Let and before hooks in Ruby - Time & Space Complexity
We want to understand how the time it takes to run code with let and before hooks changes as the input grows.
How does the setup and repeated use of these hooks affect the total work done?
Analyze the time complexity of the following Ruby test setup using let and before hooks.
let(:numbers) { (1..n).to_a }
before do
@sum = 0
numbers.each do |num|
@sum += num
end
end
it 'calculates sum' do
expect(@sum).to eq(n * (n + 1) / 2)
end
This code creates an array of numbers from 1 to n, sums them before each test, and checks the sum.
Look at what repeats when the test runs.
- Primary operation: Looping through the array to sum numbers.
- How many times: Once before each test example runs.
As n grows, the number of numbers to add grows too.

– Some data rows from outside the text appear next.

Calculated properties

| formula | functional | remark | result |
|---|---|---|---|
| P6/mmm LaCu2(10-11) on P21/c Ca3WO6(10-1) | r²SCAN+rVV10 | - | minimum atom–atom distance between film and substrate 1.98 angstrom; interface dipole Δ 0.14 eV |
| nickel diantimonide (010)/diyttrium carbide (0001) interface | r²SCAN+rVV10 | - | work of separation 2.40 J m-2; minimum atom–atom distance between film and substrate 2.96 angstrom; contact potential difference Φ(NiSb2) − Φ(Y2C) 0.57 eV |
| ErZn12 on 4H-SiC(000-1) | r²SCAN with HSE06 band edges | this method failed its lab check; 4f levels left out | barrier height ΦBn 2.75 eV; barrier height ΦBp 0.38 eV |
| P-3m1 Sb2Te(0001) on F-43m AlP(110) | r²SCAN+rVV10 | - | minimum atom–atom distance between film and substrate 2.82 angstrom; interface dipole Δ -0.39 eV |
| wurtzite-type zinc oxide (10−10)/palladium(001) interface | r²SCAN+rVV10 | this method failed a lab check: a work of adhesion's change between two substrates | work of separation 1.92 J m-2; interfacial work of adhesion (bounded above by 2γ of the metal) 1.92 J m-2; Young contact angle θY 95 deg |
| monolayer WSi2N4 supported on iridium(100) | r²SCAN+rVV10 with HSE06 band edges | this method failed a lab check: a barrier's change between two contacts, against spectra | barrier height ΦBn 1.869 eV; barrier height ΦBp 0.825 eV |
| cubic cadmium sulfide (110)/bismuth indate (010) interface | r²SCAN+rVV10 | - | work of separation 1.18 J m-2; minimum atom–atom distance between film and substrate 2.21 angstrom; interface dipole Δ 0.53 eV |
| zirconium disulfide (0001) covered by lead fluoride (111) | r²SCAN+rVV10 with HSE06 band edges | - | valence band offset Ev(PbF2) − Ev(ZrS2) -0.25 eV |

| Input Size (n) | Approx. Operations |
|---|---|
| 10 | About 10 additions |
| 100 | About 100 additions |
| 1000 | About 1000 additions |
Pattern observation: The work grows directly with n; doubling n doubles the work.
Time Complexity: O(n)
This means the time to run the before hook grows in a straight line as the input size grows.

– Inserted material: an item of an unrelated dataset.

DFT results

α′-Ag3In (Pm-3m) by DFT-r2SCAN → imaginary dielectric function ε2 (interband only) at 0.5 eV 17, imaginary dielectric function ε2 (interband only) at 0.75 eV 26, imaginary dielectric function ε2 (interband only) at 1 eV 20, imaginary dielectric function ε2 (interband only) at 1.25 eV 17, imaginary dielectric function ε2 (interband only) at 1.5 eV 18, imaginary dielectric function ε2 (interband only) at 2 eV 6.9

[X] Wrong: "The let block runs only once, so it doesn't affect time much."
[OK] Correct: The let block runs lazily once per test example (memoized after first use within the example), so the cost repeats for each test.
Understanding how setup code like before hooks scales helps you write tests that run efficiently as your project grows.
"What if we moved the summing code inside the let block instead of the before hook? How would the time complexity change?"